Saturday, August 8, 2009

St. Jacob's Market

This morning my friend and I took a trip to St. Jacob's market to pick up some local produce, scoop up the last of whatever berries we could find, and check out what else was available. Before going, I wrote a letter to the director of St. Jacob's and asked if there were particular vendors we should be looking out for if we were looking for local and organic. She assured me that, although most of them are not listed as "certified organic," they were indeed organic. The vendors who sell fruit and vegetables at the market must also be growers themselves. She urged me to ask questions, which I did, when necessary.

Eating locally throughout the winter is going to be an interesting adventure, one that I am not sure I am fully prepared for. I'm trying my hand at canning and freezing this year, something I have never attempted before. What this means is LARGE purchases of produce and a lot of work in the kitchen over the weekend. As it is, I have already frozen 5 large bags of blueberries (I found a 6L basket for $20!), 2 large baskets of strawberries, and blanched 5 bags of mixed yellow and green beans.

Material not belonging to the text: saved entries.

{"compound": "bare Ru(0001)", "system": "bis(cyclopentadienyl)ruthenium adsorbed on a full inhibitor layer of trimethoxy(propyl)silane (bound by Si(nPr)(OMe)3 → SiC6H15O3* + ½ H2; 1.9 per nm²), 1.57 nm² cell", "method": "transition-state theory on r²SCAN+rVV10", "remark": "not checked against measurements; with estimated vibrations", "Arrhenius activation energy for molecular desorption (250 °C) [eV]": 0.62, "log10 of the prefactor of molecular desorption in s⁻¹ at 250 °C": 16.3, "log10 of the first-order rate constant for molecular desorption in s⁻¹ at 150 °C": 8.9, "log10 of the first-order rate constant for molecular desorption in s⁻¹ at 250 °C": 10.3, "log10 of the first-order rate constant for molecular desorption in s⁻¹ at 350 °C": 11.3}
{"compound": "clean (100) surface of TiN", "system": "tricarbonyl(trimethylenemethane)ruthenium adsorbed on a full inhibitor layer of hexafluoroacetylacetone (enol) (bound by Hhfac → C5HO2F6* + ½ H2; 2.8 per nm²), less one molecule per cell,, 1.78 nm² cell", "method": "transition-state theory on r²SCAN+rVV10", "remark": "not checked against measurements; its electronic state is in doubt; with estimated vibrations", "Arrhenius activation energy for molecular desorption (250 °C) [eV]": 0.71, "log10 of the prefactor of molecular desorption in s⁻¹ at 250 °C": 17.6, "log10 of the first-order rate constant for molecular desorption in s⁻¹ at 150 °C": 9.1, "log10 of the first-order rate constant for molecular desorption in s⁻¹ at 250 °C": 10.7, "log10 of the first-order rate constant for molecular desorption in s⁻¹ at 350 °C": 11.8}
{"compound": "amorphous SiO2 film surface with an areal OH density of 4.1/nm²", "system": "Mo(C6H6)2 adsorbed on a full inhibitor layer of (dimethylamino)trimethylsilane (bound by SiMe3(NMe2) + H* → SiC3H9* + C2H7N; 2.8 per nm²), less one molecule per cell,, 1.45 nm² cell", "method": "transition-state theory on r²SCAN+rVV10", "remark": "not checked against measurements; a structure isn't fully relaxed; one patch of a glass that a learned potential made; the slab has a lower form; with estimated vibrations", "Arrhenius activation energy for molecular desorption (250 °C) [eV]": 0.60, "log10 of the prefactor of molecular desorption in s⁻¹ at 250 °C": 16.4, "log10 of the first-order rate constant for molecular desorption in s⁻¹ at 150 °C": 9.3, "log10 of the first-order rate constant for molecular desorption in s⁻¹ at 250 °C": 10.7, "log10 of the first-order rate constant for molecular desorption in s⁻¹ at 350 °C": 11.6}
{"compound": "bare molybdenum(110)", "system": "bis(acetylacetonato)dioxomolybdenum adsorbed on a full inhibitor layer of (dimethylamino)trimethylsilane (bound by SiMe3(NMe2) → SiC5H14N* + ½ H2; 2.0 per nm²), 1.54 nm² cell", "method": "transition-state theory on optB88-vdW//r²SCAN+rVV10", "remark": "not checked against measurements; the inhibitors move aside, over an unknown barrier; with estimated vibrations", "Arrhenius activation energy for molecular desorption (250 °C) [eV]": 3.34, "log10 of the first-order rate constant for molecular desorption in s⁻¹ at 150 °C": -17.6, "log10 of the first-order rate constant for molecular desorption in s⁻¹ at 250 °C": -9.9, "log10 of the first-order rate constant for molecular desorption in s⁻¹ at 350 °C": -4.8}
{"compound": "a-Si3N4 with an areal density of 4.3 per nm² for NH2 and 4.3 per nm² for NH", "system": "tricarbonyl(trimethylenemethane)ruthenium adsorbed on a full inhibitor layer of CF3COOH (bound by CF3COOH + NH2* → C2O2F3* + NH3; 3.4 per nm²), less one molecule per cell,, 1.16 nm² cell", "method": "transition-state theory on rev-vdW-DF2//r²SCAN+rVV10", "remark": "not checked against measurements; one patch of a glass that a learned potential made; the slab has a lower form; with estimated vibrations", "Arrhenius activation energy for molecular desorption (250 °C) [eV]": 0.49, "log10 of the first-order rate constant for molecular desorption in s⁻¹ at 150 °C": 11.7, "log10 of the first-order rate constant for molecular desorption in s⁻¹ at 250 °C": 12.8}
{"compound": "amorphous HfO2 film surface with an areal OH density of 6.7/nm²", "system": "H2O adsorbed on a full inhibitor layer of (diethylamino)trimethylsilane (bound by SiMe3(NEt2) + H* → SiC3H9* + C4H11N; 2.5 per nm²), 1.19 nm² cell", "method": "transition-state theory on ωB97M-V//r²SCAN+rVV10", "remark": "r2SCAN+rVV10 missed its lab check on layers' densities and losses; one patch of a glass that a learned potential made", "Arrhenius activation energy for molecular desorption (250 °C) [eV]": 0.65, "log10 of the first-order rate constant for molecular desorption in s⁻¹ at 150 °C": 8.1, "log10 of the first-order rate constant for molecular desorption in s⁻¹ at 250 °C": 9.6, "log10 of the first-order rate constant for molecular desorption in s⁻¹ at 350 °C": 10.6, "log10 of the first-order rate constant for molecular desorption in s⁻¹ at 450 °C": 11.3}
{"compound": "bare tungsten(110)", "system": "tetrakis(ethylmethylamido)hafnium adsorbed on a full inhibitor layer of pyridine (bound by pyridine → C5H4N* + ½ H2; 4.7 per nm²), less one molecule per cell,, 1.48 nm² cell", "method": "transition-state theory on r²SCAN+rVV10", "remark": "not checked against measurements; with estimated vibrations", "Arrhenius activation energy for molecular desorption (250 °C) [eV]": 1.03, "log10 of the prefactor of molecular desorption in s⁻¹ at 250 °C": 20.4, "log10 of the first-order rate constant for molecular desorption in s⁻¹ at 150 °C": 8.2, "log10 of the first-order rate constant for molecular desorption in s⁻¹ at 250 °C": 10.5, "log10 of the first-order rate constant for molecular desorption in s⁻¹ at 350 °C": 12.1}
{"compound": "amorphous Al2O3 film surface with an areal OH density of 7.2/nm²", "system": "ethanethiol adsorbed, 1.11 nm² cell", "method": "transition-state theory on optB88-vdW//r²SCAN+rVV10", "remark": "not checked against measurements; one patch of a glass that a learned potential made; the slab has a lower form", "Arrhenius activation energy for molecular desorption (250 °C) [eV]": 0.78, "log10 of the first-order rate constant for molecular desorption in s⁻¹ at 150 °C": 7.7, "log10 of the first-order rate constant for molecular desorption in s⁻¹ at 250 °C": 9.5, "log10 of the first-order rate constant for molecular desorption in s⁻¹ at 350 °C": 10.7, "log10 of the first-order rate constant for molecular desorption in s⁻¹ at 450 °C": 11.5}
{"compound": "bare copper(111)", "system": "HfI4 adsorbed on a full inhibitor layer of ethanol (bound by EtOH → C2H5O* + ½ H2; 4.7 per nm²), less one molecule per cell,, 1.48 nm² cell", "method": "transition-state theory on rev-vdW-DF2//r²SCAN+rVV10", "remark": "not checked against measurements; the inhibitors move aside, over an unknown barrier; with estimated vibrations", "Arrhenius activation energy for molecular desorption (250 °C) [eV]": 3.05, "log10 of the first-order rate constant for molecular desorption in s⁻¹ at 150 °C": -18.2, "log10 of the first-order rate constant for molecular desorption in s⁻¹ at 250 °C": -11.2, "log10 of the first-order rate constant for molecular desorption in s⁻¹ at 350 °C": -6.5}
{"compound": "a-Si2N2O (NH2: 1.7 nm⁻², OH: 3.4 nm⁻², NH: 3.4 nm⁻²)", "system": "tricarbonyl(trimethylenemethane)ruthenium adsorbed, 1.18 nm² cell", "method": "transition-state theory on r²SCAN+rVV10", "remark": "not checked against measurements; one patch of a glass that a learned potential made; the slab has a lower form", "Arrhenius activation energy for molecular desorption (250 °C) [eV]": 0.62, "log10 of the prefactor of molecular desorption in s⁻¹ at 250 °C": 17.2, "log10 of the first-order rate constant for molecular desorption in s⁻¹ at 150 °C": 9.8, "log10 of the first-order rate constant for molecular desorption in s⁻¹ at 250 °C": 11.2, "log10 of the first-order rate constant for molecular desorption in s⁻¹ at 350 °C": 12.2, "log10 of the first-order rate constant for molecular desorption in s⁻¹ at 450 °C": 12.8}
{"compound": "amorphous Ta2O5 film surface with an areal OH density of 4.7/nm²", "system": "HfCl4 adsorbed on a full inhibitor layer of trimethoxy(propyl)silane (bound by Si(nPr)(OMe)3 + H* → SiC5H13O2* + CH4O; 1.6 per nm²), less one molecule per cell,, 1.27 nm² cell", "method": "transition-state theory on rev-vdW-DF2//r²SCAN+rVV10", "remark": "not checked against measurements; one patch of a glass that a learned potential made; the slab has a lower form; with estimated vibrations", "Arrhenius activation energy for molecular desorption (250 °C) [eV]": 1.51, "log10 of the first-order rate constant for molecular desorption in s⁻¹ at 150 °C": 0.7, "log10 of the first-order rate constant for molecular desorption in s⁻¹ at 250 °C": 4.1, "log10 of the first-order rate constant for molecular desorption in s⁻¹ at 350 °C": 6.5}
{"compound": "amorphous TiO2 with 4.1 OH per nm²", "system": "(2,4-dimethylpentadienyl)(ethylcyclopentadienyl)ruthenium adsorbed, 1.46 nm² cell", "method": "transition-state theory on HSE06-D3(BJ)//r²SCAN+rVV10", "remark": "not checked against measurements; one patch of a glass that a learned potential made", "Arrhenius activation energy for molecular desorption (250 °C) [eV]": 1.57, "log10 of the first-order rate constant for molecular desorption in s⁻¹ at 150 °C": -0.8, "log10 of the first-order rate constant for molecular desorption in s⁻¹ at 250 °C": 2.8, "log10 of the first-order rate constant for molecular desorption in s⁻¹ at 350 °C": 5.2, "log10 of the first-order rate constant for molecular desorption in s⁻¹ at 450 °C": 6.9}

I purchased two baskets of mixed heirloom tomatoes (delicious!), 2 large zucchinis, a bag of mixed wild mushrooms, a large bunch of carrots, a bunch of beets, and 2 boxes of mixed sweet peppers. We checked out some of the local cheese vendors, and ended up with a brick of Gruyere and another of Asiago. I also picked up some local ground beef and beef tenderloin, hormone and anti-biotic free. Finally, I got a large jar of delicious buckwheat honey which was produced in the Saugeen region. All of this for about $80... it sounds like a lot, but it's going to be worth it in the middle of the winter.

St. Jacob's is open on Tuesdays, Thursday and Saturdays. There are many, many produce vendors who sell their produce at various prices, so have a look around before you settle. There are cheese vendors, meat counters inside, and bakers. Some vendors sell hand-crafted foods, such as pickles and jams. Others sell hand-crafted items, such as quilts. Check out the quilt shop on the way in. When we went in there were two adorable old ladies quilting upstairs. They informed us that it takes 1000 hours to make one quilt! You can see it in their work though. Every stitch is done by hand and the quilts are beautiful.

If you're looking for somewhere to get your sweet corn and peaches when they're ready, this is the place to go. Enjoy!